The Karnataka High Court, at the last hearing refused permission for any kind of religious dress in educational institutions

Sabrangindia 16 Feb 2022

Hijab Controversy

The Karnataka High Court bench led by Chief Justice Ritu Raj Awasthi continued to hear the petitions against the hijab ban in educational institutions. At the previous hearing, on February 10, the bench had refused to pass an interim order granting permission to the student to wear hijab or headscarf in class.

The Supreme Court as well refused to interfere with the High Court’s order saying that it will come in at the appropriate time and that it was very much aware of what was happening in the court and the state.

GO is erroneous

At the hearing on February 14, Senior Advocate Devadatt Kamat made submissions on behalf of petitioners against the Government Order (GO) dated February 5. He states that the GO says two things:

1. Wearing of head scarf is not protected by Article 25. Specific declaration made by State Govt

2. We leave it to CDC to decide whether headscarf can be allowed. Kamat submits that the first declaration is erroneous and the delegation to the CDC is also illegal.

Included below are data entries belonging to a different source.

Simulation summary

We ran DFT-HSE06 on a niobium-on-titanium substitution in triclinic Mg4TiN4 (#2) (remark: further charges may be stable) and found that its (+/0) level relative to the valence band maximum is 2.74 eV and its (+/0) level's depth below the conduction band minimum is 0.04 eV.

We ran r2SCAN with HSE06 band edges on interstitial Cu in α-KHF2 (I4/mcm) and found that its (2+/+) level relative to the valence band maximum is 3.47 eV, its (2+/+) level's depth below the conduction band minimum is 5.92 eV, its (+/0) level relative to the valence band maximum is 7.28 eV, its (+/0) level's depth below the conduction band minimum is 2.12 eV, its (0/−) level relative to the valence band maximum is 7.35 eV and its (0/−) level's depth below the conduction band minimum is 2.05 eV.

We ran DD-RSH-CAM on interstitial hydrogen in tetragonal SrCaSe2 (#129) and found that its (+/−) level relative to the valence band maximum is 2.15 eV and its (+/−) level's depth below the conduction band minimum is 1.48 eV.

When O on N's site in BaSi7N10 (Pc) (site 2a at 0.22 0.16 0.34) is calculated with DFT-HSE06, the (+/−) level relative to the valence band maximum is 4.23 eV and the (+/−) level's depth below the conduction band minimum is 1.04 eV.

We ran DFT-HSE06 on an aluminum-on-germanium substitution in FeSi-type RuGe and found that its (0/−) level relative to the valence band maximum is 0.00 eV and its (0/−) level's depth below the conduction band minimum is 0.61 eV.

When Zn on Li's site in Li4UO5 (I4/m) is calculated with r2SCAN with HSE06 band edges (remark: further charges may be stable), the (+/0) level relative to the valence band maximum is 2.82 eV and the (+/0) level's depth below the conduction band minimum is 1.21 eV.

When a tin-on-tungsten antisite defect in kiddcreekite Cu6SnWS8 is calculated with DFT-HSE06, the (0/−) level relative to the valence band maximum is 0.55 eV, the (0/−) level's depth below the conduction band minimum is 1.05 eV, the (−/2−) level relative to the valence band maximum is 1.10 eV and the (−/2−) level's depth below the conduction band minimum is 0.51 eV.

We ran DFT-HSE06 on Ni on Ge's site in Sr2GeSe4 (Ama2) and found that its (−/2−) level relative to the valence band maximum is 1.48 eV and its (−/2−) level's depth below the conduction band minimum is 1.22 eV.

When Ca on Cu's site in CaCuP (P63/mmc) is calculated with DFT-HSE06, the (+/0) level relative to the valence band maximum is 0.38 eV and the (+/0) level's depth below the conduction band minimum is 0.04 eV.

We ran DFT-HSE06 on a cobalt-on-indium substitution in orthorhombic Ba2BiInS5 (#36) and found that its (0/−) level relative to the valence band maximum is 0.28 eV and its (0/−) level's depth below the conduction band minimum is 2.00 eV.

We ran DD-RSH-CAM on O vacancy in Mg3(BO3)2 (Pnnm) (site 8h at 0.2 0.7 0.36) and found that its (2+/0) level relative to the valence band maximum is 5.68 eV, its (2+/0) level's depth below the conduction band minimum is 4.02 eV, its (0/−) level relative to the valence band maximum is 8.13 eV, its (0/−) level's depth below the conduction band minimum is 1.57 eV, its (−/2−) level relative to the valence band maximum is 8.21 eV and its (−/2−) level's depth below the conduction band minimum is 1.49 eV.

We ran DD-RSH-CAM on an oxygen-site vacancy in corundum-type Mg4Ta2O9 (Wyck. 6f, x/a = 0.29, y/b = 0, z/c = 0.25) (remark: further charges may be stable) and found that its (2+/+) level relative to the valence band maximum is 4.61 eV, its (2+/+) level's depth below the conduction band minimum is 3.25 eV, its (+/0) level relative to the valence band maximum is 5.06 eV and its (+/0) level's depth below the conduction band minimum is 2.81 eV.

Calculated properties

PBEsol ΔSCF on r2SCAN+rVV10 geometries predicts that a surface Ir atom (bonded to 9 Ir, and to O of the adsorbate; 1.2 Å below the adsorbate-free surface's top heavy atom) beside intact adsorbed O2 on p(2×2)-O/Ir(111) (0.25 ML, fcc hollow) (adsorbate coverage of 0.98 per nm²) has a core-level Ir 4f7/2 binding energy (from the Fermi level, calibrated to one measured line) of 60.61 eV and a core-level Ir 4f7/2 binding-energy shift (relative to the substrate's own line) of -0.19 eV.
Computed values

r2SCANh run on FH4Li5 [C2/m, #12] finished: calculated smallest direct gap = 5.497 eV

Calculated properties

When Zr4N2O5 in I4cm is calculated with r2SCAN meta-GGA, the a is 10.21 Å, the unit cell dimension c is 10.09 Å, the calculated density is 5.973 g cm⁻³, the average nearest-neighbor distance is 2.159 Å, the shortest O–X distance (X in the first shell) is 2.142 Å and the longest O bond length in the first coordination shell is 2.295 Å.

When intermetallic Pt7Pd in Fm-3m is calculated with r2SCAN meta-GGA, the a is 7.875 Å, the calculated density is 20.02 g cm⁻³, the average nearest-neighbor distance is 2.784 Å, the shortest Pd–X distance (X in the first shell) is 2.784 Å and the longest Pd bond length in the first coordination shell is 2.784 Å.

{"formula": "SnB4O7", "sg": "Pmn21", "xc": "HSE06, with r2SCAN's spin-orbit correction", "calculated band gap in the photodiode [eV]": 4.73}
{"formula": "Sr₃MoO₆", "sg": "Cmc2₁, No. 36", "xc": "r2SCAN, of the electrons alone, at long wavelengths", "birefringence": 0.078, "refractive index": 1.798}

First-principles data

orthorhombic CoLiMnO4 (Imma), ion: Li, by: vacancy / the learned potential PET-OMat (on structures that it relaxed and DFT didn't) / migration barrier for Li by vacancies, by a learned potential 0.40 eV / migration barrier for Li by vacancies in all three directions, by a learned potential 0.42 eV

Q: What does r2SCAN + spin-orbit coupling give for AcPtBr (#164)?
A: The band gap E_g including spin-orbit coupling (r2SCAN) is 1.07 eV.

Q: What does r2SCAN+rVV10 give for Nb2VTe4Se2 (#156)?
A: The μ_0M is 0.14 T and the spin polarization at E_F is 27 %.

Kamat argued, “The only aid to the State to restrict Article 25 is public order. Now "public order" is a state responsibility. Can a College Development Committee, consisting of MLA and subordinates, decide if this exercise of right is permissible?” He further argued that public order is not a mere law and order disturbance and submitted that "public order" was an essential State function and hence the CDC cannot be delegated to determine if hijab will violate public order.

He further submitted that the judgments of Kerala High Court judgment in Fathima Thasneem v. State of Kerala or Bombay High Court judgment in Fatheema Hussain Sayed v. Bharat Education Society, which the GO relies upon do not apply in this case since in one case judgement was passed in a minority institution the other for an all-girls school.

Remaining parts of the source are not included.